Whiskey legs are the droplets that stick to the side of the glass after it’s swirled, which form rivulets as they flow back down into the body of the whiskey. Legs can tell you several things about a whiskey, and bigger, slower moving legs means a higher level of alcohol and a greater number of flavors.
In the rest of this article, I’ll explain the exact cause of whiskey legs and go into more detail about what all the different types can tell you about a whiskey. By the end you’ll be able to assess a whiskey’s legs and make specific predictions about the whiskey itself – and sometimes you’ll even be right.
What Causes Whiskey Legs
As mentioned, whiskey legs (also known as whiskey tears or cathedral windows) are the droplets that stick to the side of the glass after the whiskey has been swirled or the glass tilted and then levelled again. The droplets form trails as they flow back into the rest of the whiskey in the glass.
This doesn’t happen with most drinks, but it happens with whiskey because of something called the Gibbs-Marangoni Effect, which describes the interaction between liquids with different rates of evaporation and surface tension (the tendency of molecules of the same type to stick together).

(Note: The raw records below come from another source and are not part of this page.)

Computed values

With HSE06 hybrid DFT, we obtain for the (100) surface of Y3GeTe2 in Immm (8.4 Å film) a DOS within ~0.2 eV of EF of 0.447 states/eV per atom.

With HSE06 hybrid DFT, we obtain for Sn3Ga2Zn3N8 in P-4 a calculated widest DOS gap near the Fermi level EF of 1.377 eV and a calculated ε(lowest unoccupied) − ε(highest occupied) of 1.377 eV.

Calculations on the (11-20) surface of Nb2VWC3 in R3m (7.7 Å film) with optB88-vdW (remark: doubtful: it includes the strain energy of another functional's geometry) yield a surface energy of 3.1 J/m².

Calculations on MoZr3C2N2 in Cm with HSE06 hybrid DFT yield a DOS within ~0.2 eV of EF of 0.301 states/eV per atom.

With HSE06 hybrid DFT, we obtain for GaMn2W in P4/mmm a calculated energy band gap of 0.0 eV.

Calculations on AuAgCu4Y6 in I4/mmm with DFT (PBEsol) yield a formation energy of -0.3 eV atom⁻¹.

With PET-OMat-S+D3(BJ) (machine-learned potential), we obtain for AlPSiS in P3m1 a lowest optical-branch frequency at the BZ center (negative for an imaginary mode) of 76.33 cm-1.

With BEEF-vdW, we obtain for a neutral Hf vacancy (site 1 of 3) in ZnRu4Hf5 in P4/mmm (40-atom supercell, referenced to the pure elements) (remark: doubtful: it includes the strain energy of another functional's geometry) a ΔEf of 4.1 eV.

Calculations on a neutral Ti-on-Hf antisite (site 1 of 2) in Hf2TiSnS8 in P3m1 (36-atom cell, from the pure elements) with HSE06+D3(BJ) (remark: doubtful: it includes the strain energy of another functional's geometry) yield a ΔEf of 1.1 eV.

Calculations on Bi incorporated on the Ge sublattice (site 2 of 6) in PbSi5Ge6 in P3m1 (on 1 of 18 sublattice sites) with DFT-LDA (remark: doubtful: it includes the strain energy of another functional's geometry) yield a substitutional energy of 1.2 eV.

With DFT-LDA, we obtain for Sn2NiAuPd(11-20) surface in P3m1 (6.6 Å thick film) (remark: doubtful) a DOS within ~0.2 eV of EF of 0.477 states/eV per atom.

With r2SCAN meta-GGA, we obtain for the (001) surface of rutile HfO2 in P42/mnm (9.6 Å film) an ionisation energy of 6.2 eV.

Calculations on the (001) surface of Mg5In2Sn2 in C2/m (18.5 Å film) with SOGGA yield a DOS within ~0.2 eV of EF of 0.382 states/eV per atom.

Calculations on NbRb2F6 in P-3m1 with r²SCAN+SOC yield a DOS within ~0.4 eV of EF of 0.865 states/eV per atom.

With r²SCAN+D3(BJ)-ATM, we obtain for In4AuPd(101) surface in P4/mmm (7.4 Å thick film) a vacuum work function of 4.2 eV.

Calculations on VTi3C3N in Cm with DFT-LDA yield a DOS within ~0.4 eV of EF of 0.341 states/eV per atom.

compound  symmetry  case  functional  result
GeN  C2/m, no. 12  -  DFT (r2SCAN)  calculated band gap E_g 1.61 eV
MgFe3O4 (magnesium iron oxide)  Pmn2_1, no. 31  double counting: following, bands: pbesol, kelvin: 600  PBEsol+DMFT at 600 K, paramagnetic  paramagnetic bandgap E_g calculated with DMFT 1.9 eV; largest long-lived local moment along one axis in paramagnetic DMFT 3.84 μ_B; largest single-axis instantaneous local moment from dynamical mean-field theory 3.86 μ_B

Computed values

We ran r2SCAN on Mg2Mn3TiS8 (No. 12) and found that its V_zz at the Mg nucleus is 0.45 ×10²¹ V/m², its (V_xx − V_yy)/V_zz at the Mg site is 0.44, its magnitude of C_Q(Mg) is 2.19 MHz, its max. NQR freq. (Mg) is 0.634 MHz, its V_zz at the Ti nucleus is -2.28 ×10²¹ V/m² and its (V_xx − V_yy)/V_zz at the Ti site is 0.12.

Calculated properties

At the SevenNet-0 (machine-learned potential) level, HfZrSnO6 (space group P3m1) shows a formation enthalpy of -2.75 eV atom⁻¹.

Tc7OsN4 (space group R3m, no. 160) by r²SCAN → bulk modulus 372 GPa
Pt2NiSe3 (space group P4_2/mbc, no. 135), temperature: 300 by Boltzmann equation in r2SCAN → mean width of the phonons, as a share of their frequency, in r2SCAN at 300 K 0.6 %
TaSr2O4 (space group I4/mmm, no. 139) by r²SCAN → formation energy -3.06 eV/atom
PdZrSb (space group Pnma, no. 62) by r²SCAN → spin polarisation of the current, negative for the minority spin 0.00 %, lowest plasma frequency of any direction 2.00 eV, highest plasma frequency of any direction 2.87 eV, resistivity times mean free path 28.4 10⁻¹⁶ Ω m², resistivity times mean free path, along the best axis 21.6 10⁻¹⁶ Ω m², resistivity times mean free path, along the worst axis 40.1 10⁻¹⁶ Ω m²
zirconium tritelluride (space group Cmcm, no. 63) by r2SCAN+D4 → volume 28.6 Å³/atom; vs measured: ZrTe3 (P21/m): volume 28.95 Å³/atom (293 K, diffraction)
Na2Al4O7 (space group P-1) by GGA-PBEsol → electronic permittivity 3.00, lowest optical vibration at Γ 71 cm⁻¹, polar coupling factor 1/ε∞ − 1/ε0 0.264
Sr3Ga2Ge4 (space group P31m) by r²SCAN → density 5.08 g/cm³, energy above competing phases 22 meV/atom, cohesive energy 3.55 eV/atom, states at Fermi level 0.33 per eV per atom
samarium(III) telluride (space group Pnma, no. 62) by HSE06+D3 (remark: 4f levels left out) → theoretical least direct gap 0.20 eV; vs measured: band gap 0.7 eV
O1-nickel dioxide, temperature: 600, bands: hse06, carriers: electrons, doping: 19 by r2SCAN's bands fitted to HSE06's (with spin-orbit coupling) → band gap of the bands used, in HSE06 with spin-orbit coupling 2.68 eV
Ag2F (space group R-3m), spin-orbit: if heavy by r²SCAN → phonon-limited resistivity at 300 K along the best direction in r2SCAN, with any correction for spin-orbit coupling 8.56 μΩ cm, ratio of the highest to the lowest resistivity by direction in r2SCAN, with any correction for spin-orbit coupling 7.80, phonon-limited resistivity at 77 K by Ziman's formula in r2SCAN, with any correction for spin-orbit coupling 2.05 μΩ cm, rise of the phonon-limited resistivity with temperature at 300 K in r2SCAN, with any correction for spin-orbit coupling 0.360 % per K, Drude lifetime of the electrons at 300 K in r2SCAN, with any correction for spin-orbit coupling 17.5 fs, plasma energy in r2SCAN, with any correction for spin-orbit coupling 4.82 eV
tantalum monosulfide(0001) surface (space group P-6m2, no. 187) by r²SCAN → work function 5.16 eV
As2Te2O9 (space group R-3c) by r²SCAN → density 5.60 g/cm³, energy above competing phases 28 meV/atom, cohesive energy 3.89 eV/atom
Sr2AgInP2H2 (space group Pccm) by HSE → theoretical least direct gap 1.91 eV
Ir2B (space group P6_3/mmc, no. 194) by r²SCAN → net magnetic moment 0.00 μB/atom
lanthanum tantalate (space group Pna2_1, no. 33), temperature: 300 by r²SCAN → lattice thermal conductivity in its best direction at 300 K by the Boltzmann equation in r2SCAN 2.95 W/(m K), mean lattice thermal conductivity with one isotope of each element at 300 K by the Boltzmann equation in r2SCAN 2.22 W/(m K), share of the heat-carrying phonons' scattering that is by four-phonon collisions at 300 K by the Boltzmann equation in r2SCAN 7.8 %, free path beyond which half of the heat is carried at 300 K by the Boltzmann equation in r2SCAN 14.3 nm, lattice thermal conductivity along a at 300 K by the Boltzmann equation in r2SCAN 1.45 W/(m K), lattice thermal conductivity along b at 300 K by the Boltzmann equation in r2SCAN 2.95 W/(m K)
Be4SbO7 (space group F-43m, no. 216) by r²SCAN → density 3.98 g/cm³, energy above competing phases 49 meV/atom, cohesive energy 5.46 eV/atom, states at Fermi level 0.30 per eV per atom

Whiskey is made up of water and alcohol. Water has a higher surface tension than whiskey, but whiskey evaporates faster than water. The following table shows the difference between the surface tension and rate of evaporation of water and alcohol.
|Surface Tension||Rate of Evaporation|
Ordinarily, these two parts of whiskey are mixed evenly and so it flows smoothly like any other liquid. However, when part of it comes into contact with air, for example after it’s been swirled in the glass, evaporation will start, and the Gibbs-Marangoni Effect will occur.
Since alcohol evaporates at a faster rate than water, the part of the whiskey that has come into contact with air will become more watery. This means that there will be two versions of the whiskey in your glass. The more alcoholic version in the bowl of the glass and the more watery version on its side.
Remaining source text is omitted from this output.